WORK INSTRUCTION:
Copy exactly the stretch of data below from the line with "Q: What does N12 give for Cu4Ga [I4/m]?" through the line with "Task: estimate the DFT-HSE06 result for W3Au", including both of those lines.

- Opening Delimiter -

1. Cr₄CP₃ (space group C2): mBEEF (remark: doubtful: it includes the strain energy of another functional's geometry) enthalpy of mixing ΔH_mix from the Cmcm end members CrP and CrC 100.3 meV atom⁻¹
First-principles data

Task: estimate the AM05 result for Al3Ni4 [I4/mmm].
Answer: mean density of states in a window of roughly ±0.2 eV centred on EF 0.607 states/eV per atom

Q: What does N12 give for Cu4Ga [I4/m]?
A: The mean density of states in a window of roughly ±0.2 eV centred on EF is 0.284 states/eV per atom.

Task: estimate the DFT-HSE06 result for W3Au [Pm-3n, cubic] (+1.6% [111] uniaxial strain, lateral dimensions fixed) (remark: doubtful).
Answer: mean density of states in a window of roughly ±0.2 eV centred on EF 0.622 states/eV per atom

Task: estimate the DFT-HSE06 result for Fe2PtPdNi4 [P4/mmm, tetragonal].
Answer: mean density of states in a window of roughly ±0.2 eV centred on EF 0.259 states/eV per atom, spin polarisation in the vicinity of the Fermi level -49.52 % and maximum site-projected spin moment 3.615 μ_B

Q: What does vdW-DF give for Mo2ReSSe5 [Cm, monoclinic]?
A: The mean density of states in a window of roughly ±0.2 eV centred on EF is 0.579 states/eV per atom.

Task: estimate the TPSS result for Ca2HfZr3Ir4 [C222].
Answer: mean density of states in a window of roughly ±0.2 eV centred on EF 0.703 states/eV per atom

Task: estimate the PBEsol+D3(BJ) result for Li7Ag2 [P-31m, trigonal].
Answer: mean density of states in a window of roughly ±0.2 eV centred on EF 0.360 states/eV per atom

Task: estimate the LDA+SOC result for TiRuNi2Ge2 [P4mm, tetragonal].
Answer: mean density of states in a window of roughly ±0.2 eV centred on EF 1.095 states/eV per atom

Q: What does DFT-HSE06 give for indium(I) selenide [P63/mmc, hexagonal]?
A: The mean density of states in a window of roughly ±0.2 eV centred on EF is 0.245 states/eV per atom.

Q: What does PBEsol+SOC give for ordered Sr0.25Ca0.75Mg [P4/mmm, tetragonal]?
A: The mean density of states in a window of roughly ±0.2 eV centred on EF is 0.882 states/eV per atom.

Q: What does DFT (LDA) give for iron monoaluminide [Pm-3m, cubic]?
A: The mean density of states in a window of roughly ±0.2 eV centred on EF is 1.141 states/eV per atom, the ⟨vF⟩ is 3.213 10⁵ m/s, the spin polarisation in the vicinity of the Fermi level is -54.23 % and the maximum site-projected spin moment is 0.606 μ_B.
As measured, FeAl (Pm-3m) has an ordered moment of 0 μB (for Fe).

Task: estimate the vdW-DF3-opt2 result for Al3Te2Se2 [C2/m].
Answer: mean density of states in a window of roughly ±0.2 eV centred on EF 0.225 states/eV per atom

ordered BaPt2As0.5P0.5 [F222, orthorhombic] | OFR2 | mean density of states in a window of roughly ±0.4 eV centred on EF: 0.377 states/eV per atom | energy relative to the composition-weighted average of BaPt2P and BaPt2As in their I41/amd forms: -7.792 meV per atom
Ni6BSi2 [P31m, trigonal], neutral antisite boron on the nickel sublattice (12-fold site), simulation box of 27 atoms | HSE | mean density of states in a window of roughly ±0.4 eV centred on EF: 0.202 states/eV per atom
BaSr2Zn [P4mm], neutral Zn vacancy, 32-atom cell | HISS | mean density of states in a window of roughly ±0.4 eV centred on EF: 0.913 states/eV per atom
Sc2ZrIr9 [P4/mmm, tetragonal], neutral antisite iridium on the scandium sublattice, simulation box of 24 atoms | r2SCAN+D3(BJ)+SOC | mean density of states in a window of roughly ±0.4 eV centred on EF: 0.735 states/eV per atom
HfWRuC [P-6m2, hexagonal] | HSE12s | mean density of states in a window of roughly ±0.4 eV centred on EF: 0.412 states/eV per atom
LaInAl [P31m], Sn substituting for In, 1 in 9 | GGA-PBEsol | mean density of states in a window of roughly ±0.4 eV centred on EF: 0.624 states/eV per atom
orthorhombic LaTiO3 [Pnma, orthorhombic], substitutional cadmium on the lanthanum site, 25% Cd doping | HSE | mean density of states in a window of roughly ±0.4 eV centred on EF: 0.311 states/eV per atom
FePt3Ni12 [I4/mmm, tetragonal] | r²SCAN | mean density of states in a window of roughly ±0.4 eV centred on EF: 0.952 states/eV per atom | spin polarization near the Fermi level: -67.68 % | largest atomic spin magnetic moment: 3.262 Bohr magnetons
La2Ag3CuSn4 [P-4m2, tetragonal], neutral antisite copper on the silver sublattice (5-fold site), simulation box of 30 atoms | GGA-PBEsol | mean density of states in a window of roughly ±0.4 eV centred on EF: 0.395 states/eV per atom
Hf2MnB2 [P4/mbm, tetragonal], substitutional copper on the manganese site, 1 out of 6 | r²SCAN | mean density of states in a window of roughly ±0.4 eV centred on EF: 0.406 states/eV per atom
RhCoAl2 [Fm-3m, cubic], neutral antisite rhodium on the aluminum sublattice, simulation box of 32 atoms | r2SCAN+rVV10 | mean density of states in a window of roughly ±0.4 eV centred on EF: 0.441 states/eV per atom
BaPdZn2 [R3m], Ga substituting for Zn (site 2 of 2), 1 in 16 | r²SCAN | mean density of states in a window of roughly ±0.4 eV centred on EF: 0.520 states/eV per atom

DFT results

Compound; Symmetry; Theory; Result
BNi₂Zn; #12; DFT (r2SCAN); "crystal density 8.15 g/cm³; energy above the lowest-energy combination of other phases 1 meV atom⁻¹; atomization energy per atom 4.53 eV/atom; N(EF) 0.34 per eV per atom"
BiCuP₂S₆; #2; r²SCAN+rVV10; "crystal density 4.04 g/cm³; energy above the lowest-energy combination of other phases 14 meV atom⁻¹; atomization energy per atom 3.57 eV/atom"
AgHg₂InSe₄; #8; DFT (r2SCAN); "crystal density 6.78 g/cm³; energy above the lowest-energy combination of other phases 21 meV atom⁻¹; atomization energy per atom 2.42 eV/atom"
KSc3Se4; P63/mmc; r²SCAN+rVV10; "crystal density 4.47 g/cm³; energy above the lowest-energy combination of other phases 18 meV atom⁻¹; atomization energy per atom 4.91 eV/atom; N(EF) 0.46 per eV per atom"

- Closing Delimiter -

EXERCISE RESULT:
Q: What does N12 give for Cu4Ga [I4/m]?
A: The mean density of states in a window of roughly ±0.2 eV centred on EF is 0.284 states/eV per atom.

Task: estimate the DFT-HSE06 result for W3Au [Pm-3n, cubic] (+1.6% [111] uniaxial strain, lateral dimensions fixed) (remark: doubtful).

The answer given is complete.